Just how important are 600 votes?
Each election cycle, we are hammered with messages like “every vote matters,” “your vote counts,” and “this is the most important election of our lifetime” – it can become numbing. But year after year, we are reminded that the impact of a single vote is as powerful as ever.
Over the last 20 years, the president has often been elected by the smallest of margins. And on a statewide and local level, the margins are routinely less.
READ MORE: Riggs declares victory in NC Supreme Court race as her opponent challenges 60,000 votes
It’s a lesson that North Carolina voters were reminded of in the 2020 state Supreme Court race between Chief Justice Cheri Beasley and her Republican opponent Paul Newby. Following two recounts, the North Carolina State Board of Elections certified the results that Paul Newby had won by 401 votes out of nearly 5.4 million cast in the 2020 election.

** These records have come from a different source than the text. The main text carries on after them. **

compound & symmetry & case & method & remark & result & lab value \\
\hline
barium titanium sulfide & C2/m, #12 & - & PBEsol & without LO-TO splitting & highest zone-center phonon 405 cm⁻¹ & BaTiS3 (hexagonal room-temperature phase, P63cm): highest zone-centre phonon 385 cm⁻¹ (300 K, polarized Raman) \\
TiTaHfAl5 & P4/mmm, #123 & - & AM05 & - & formation energy -0.36 eV per atom & - \\
TaVFe4Ga2 & I4/mmm, #139 & - & r²SCAN & - & formation energy -0.02 eV per atom & - \\
Rb2LiIrBr6 & P-3m1, #164 & - & RS-DDH & - & calculated smallest direct gap 4.252 eV & - \\
CaOF & C2/m, #12 & - & PBEsol & - & lowest optical phonon at the zone centre (negative if imaginary) 144.4 cm⁻¹; mean electronic relative permittivity 2.752; long-wavelength refractive index (mean over directions) 1.659 & - \\
TiCu2 & Cmcm, #63 & - & rev-vdW-DF2 & - & density of states within about 0.4 eV of the Fermi level 0.616 states/eV per atom & - \\
Sn4SiS4Se6 & P3m1, #156 & - & SCAN & - & calculated band gap 0.53 eV & - \\
SnPtS2Te2 & P3m1 & +2% biaxial strain in the (0001) plane, other dimensions held & r²SCAN+D3(BJ) & - & density of states within about 0.2 eV of the Fermi level 0.265 states/eV per atom; energy relative to the unstrained cell 9.092 meV/atom; mean in-plane stress, positive in tension 2.692 GPa & - \\
c-boron phosphide & - & shear strain of +1.5% between the [110] and [001] directions & r²SCAN & - & calculated band gap 1.34 eV & unstrained BP (F-43m): band gap 2.1 eV (indirect) \\
cadmium diarsenide & I4122, #98 & - & PET-OMat-S (machine-learned potential) & - & formation energy -0.06 eV per atom & formation enthalpy -4.2 kcal/mol, or -0.0607 eV/atom (298 K) \\
ZrNb5N6 & P-6m2, #187 & - & r²SCAN & - & calculated band gap 0.00 eV & - \\
Sc6In2O & Fm-3m & - & MACE-MPA-0 (machine-learned potential) & - & formation energy -0.96 eV per atom & - \\
La2PtAl3 & R-3m, #166 & under 0.5 GPa & r²SCAN-L & - & density of states within about 0.2 eV of the Fermi level 0.528 states/eV per atom & - \\
alpha-aluminum arsenate & - & +1.5% biaxial strain parallel to (0001), zero out-of-plane strain & r²SCAN & - & energy relative to the unstrained cell 1.413 meV/atom; mean in-plane stress, positive in tension 1.064 GPa & - \\
BeZn4Te5 & R3m & - & r²SCAN & - & lattice constant a 4.262 Å; lattice constant c 52.25 Å; density 5.507 g/cm³; mean distance to the nearest neighbour 2.585 Å & - \\
Ti3WNi2 & P4/mmm, #123 & - & LDA & - & density of states within about 0.2 eV of the Fermi level 1.216 states/eV per atom & - \\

This year, North Carolina voters are once again witnessing why every vote matters, especially in state court races.
Currently, a statewide recount is underway for the state Supreme Court race between Justice Allison Riggs and Judge Jefferson Griffin. Several counties have already completed their counts and certified their results, while the rest will be completed in the coming days.
Justice Riggs leads Judge Griffin by 623 votes out of about 5.5 million cast in the race – a 0.02% separation.
Losing candidate Griffin has already filed hundreds of election protests to try to throw out over 60,000 ballots – approximately the total population of the town of Chapel Hill.
Griffin has every right to ask for a recount and our state election officials should have the utmost support to ensure that every vote is counted. But baseless accusations of fraud and attempts to target and intimidate individual voters are an attack on our democracy and an attempt to undermine our voices. If that’s Griffin’s goal, he won’t succeed.
Because despite all the obstacles there are to voting – suppressive laws, gerrymandered maps, and increasingly arbitrary rules and restrictions imposed by Republicans hell-bent on staying in power – North Carolina voters came out in droves to have their voices heard.
Every vote matters because every vote is a voice and whether the winning margin is 10 or 600 or 10,000 – those voices matter.